By removing the friction from the process, including costly and clumsy legacy issues, and allowing for straight-through processing, we are able to offer an improved service to clients. At the same time, advisory partners are freed to utilise their time to provide more advice and develop an even deeper understanding of client needs and requirements. This means the business can utilise its resource optimally and deliver a more personalised service.

Wealth management and financial advisory businesses are increasingly being judged by right brain metrics, or the human touch that fintech and robo-advice are simply unable to replace. And beyond that, there is a need for high-touch conversations that only people can provide.

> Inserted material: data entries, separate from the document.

Compound & Symmetry & Case & Method & Remark & Result \\
\hline
amorphous InGaZnO4 (cooled at 270 K/ps) & - & O atom (bonded to 2 In and 1 Ga; 3.56 Å from the defect) at interstitial H (charge -1; as a hydroxyl; nearest metals Zn at 2.6 Å, In at 2.6 Å, In at 2.7 Å, Ga at 3.0 Å and In at 3.4 Å) & LAK on r2SCAN geometries & such values missed their lab check; a learned potential made the glass; metals trap two of the electrons, and in HSE06 such forms are almost never as stable as charge +1 & ¹⁷O quadrupole coupling C_Q (eQV_zz/h) 5.15 MHz \\
zinc-blende AlP & F-43m & Zn on Al's site, charge -1 & r2SCAN meta-GGA & - & Zn off-site displacement Δr 0.00 Å \\
rutile germanium dioxide & No. 136 & P incorporated on the Ge sublattice, in the q = +1 charge state & HSE06 hybrid DFT & - & P–O distance to the 4 nearest O neighbors 1.72 Å; radial force constant k_r between P and each of its 4 nearest O neighbours 5.0 eV/Å²; interatomic distance r between P and its 5th–6th closest O atoms 1.78 Å; bond-stretching force constant k between P and its 5th through 6th closest O atoms -0.5 eV/Å² \\
Cl at the Ir(111)/TiN(001) coincidence interface & - & substituting on the most open Ir site, one solute atom per 1.02 nm², matched at 16:11 surface cells, rotated by 4.3°, TiN strained by 3.6% and 0.3% & r2SCAN meta-GGA & not checked against measurements; an idealized interface, with no sites tried inside the TiN & energy change on moving the solute from a substitutional site in bulk Ir to the segregation site -1.35 eV \\
a-In-Zn-O (cation ratio In:Zn = 2:1) & - & interstitial H (charge 0; as H on metal; nearest metals Zn at 1.7 Å, In at 2.1 Å, Zn at 3.0 Å, Zn at 3.3 Å and In at 3.4 Å) & LAK on r2SCAN geometries & not checked against measurements; a learned potential made the glass; the structure isn't a minimum in HSE06; this form is never the stable one in HSE06 & overall ESR hyperfine broadening from In, Ga and H nuclei (standard deviation σ) 25.9 mT; standard deviation σ of the entire In, Ga and H hyperfine pattern in ESR after removing the nucleus with the largest contribution 14.6 mT; unpaired-spin participation ratio relative to the cell size (about 170 atoms) 0.044 \\
substrate-free ZrO₂ film with a thickness of 3 cation layers, cut parallel to the (001) plane of the polar Pca21 crystal & - & c-axis polarization, per 27 Å² cell: 1 extra F⁻ on the positive side, 1 F in place of O on the negative side & one-shot HSE06 on r2SCAN+rVV10 orbitals and geometries & not checked against measurements; rough, as the bare film leaves this phase & surface charge-pair formation energy E_f with respect to the clean film (per pair, HF in, H₂O out, favorable if negative) -1.086 eV \\
clean Ru(0001) surface & - & MoO2Cl2 adsorbed on a full inhibitor layer of ethanol (bound by EtOH → C2H5O* + ½ H2; 5.7 per nm²), 1.57 nm² supercell & transition-state theory on rev-vdW-DF2//r2SCAN+rVV10 & not checked against measurements; the adsorbed precursor is ionized, so this holds only at about one per cell; with estimated vibrations & E_a(molecular desorption, 400 °C) in the Arrhenius rate law 0.50 eV; lg(k_des/s⁻¹), molecular desorption, T = 250 °C 11.6; lg(k_des/s⁻¹), molecular desorption, T = 400 °C 12.7 \\
1.56 at.% Pb-substituted Si (Fd-3m, impurity density 7.7×10²⁰ cm⁻³) & - & periodic charge-neutral doping, pristine r2SCAN lattice constants, SOC not included & HSE06 on r2SCAN geometries & not checked against measurements & energy shift of the top of the valence band on doping, with the cores of the host atoms lined up 0.071 eV; unfolded spectral weight of the valence band maximum 94 %; Pb share of the VB edge 5.5 %; shift of the conduction band minimum on doping, referenced to the host atomic cores -0.008 eV; Bloch character retained by the conduction band edge 97 %; Pb-projected weight of the conduction-band edge 2.7 % \\
pre-reaction complex of the gas-phase silylation CuI + Si₂H₆ → Cu(SiH₃) + SiH₃I & - & singlet state & ωB97X-D3(BJ) & - & S_rel (298 K, 1 bar, separated reactants as zero) -132.1 J/(mol K); r_Cu–H (extra reactant–reactant bond) 1.63 Å; bond order (Mayer) of the additional Cu···H bonding interaction between the reactants 0.36; sum of Hirshfeld charges on the atoms of the first reactant -0.08 e \\
otherwise H-covered Si(110) & - & band of the Si-H stretch of SiH3 bonded to Si (one mode per cell) at the reacting site after the step SiH3Cl(g) → SiH3* + Cl* (at two bonded surface atoms (bare Si and bare Si)), 1.3 nm² cell & rev-vdW-DF2 & not checked against measurements; the product may have lower forms & IR intensity per cell with the field normal to the surface 0.0 km/mol \\
interstitial H at the coincidence interface of Si-terminated CoSi2(111) with N-terminated WC-type TaN(0001) & - & one solute atom per 0.86 nm², matched at 7:12 surface cells, rotated by 10.9°, TaN strained by -2.2% and -2.2% & DFT (PBEsol) & the same calculation in r2SCAN missed its lab check; an idealized interface, with no sites tried inside the TaN; a lower structure may exist; the clean interface may be only metastable; the conductor would break within itself first; the fracture surfaces are metastable & Δ(2γ_int) per solute atom in the Rice-Wang model, solute on the CoSi₂ fracture surface (negative = embrittling) -0.51 eV \\
MoAl₄ & No. 8 & structure optimized with r2SCAN, axes chosen so that b > a > c & DFT (PBEsol) & - & ⟨v_F⟩ 2.76 ×10⁵ m/s \\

Advisors are taking on the role of a financial life-coach, walking beside clients through each of their life-changing moments and decisions, whether these be choosing where to send children to school, how best to support aging parents, or even deciding where to live. Simultaneously, advisors need to be alert to changing environmental conditions, helping clients to mitigate any unforeseen risks, manage their debt burden before it becomes unmanageable, and assist them in strategising for successful intergenerational transfer of their wealth.

Fund performance

Industry outsiders often think that we can use tech technology to enhance fund performance, but that’s a false dream. Technology can’t find more or better opportunities on its own. New data leads to new insight, which could lead to new strategies or improved signalling. But there’s no guarantee that these new strategies will be consistently successful.

The bar is already very high for new technology to deliver new sources of alpha. Today’s managers hardly use a pen, paper and a calculator to arrive at their strategies. Fund managers have always embraced technology and, while it can lead to improved efficiency to find alpha and reduce costs, the constraint lies in the lack of data.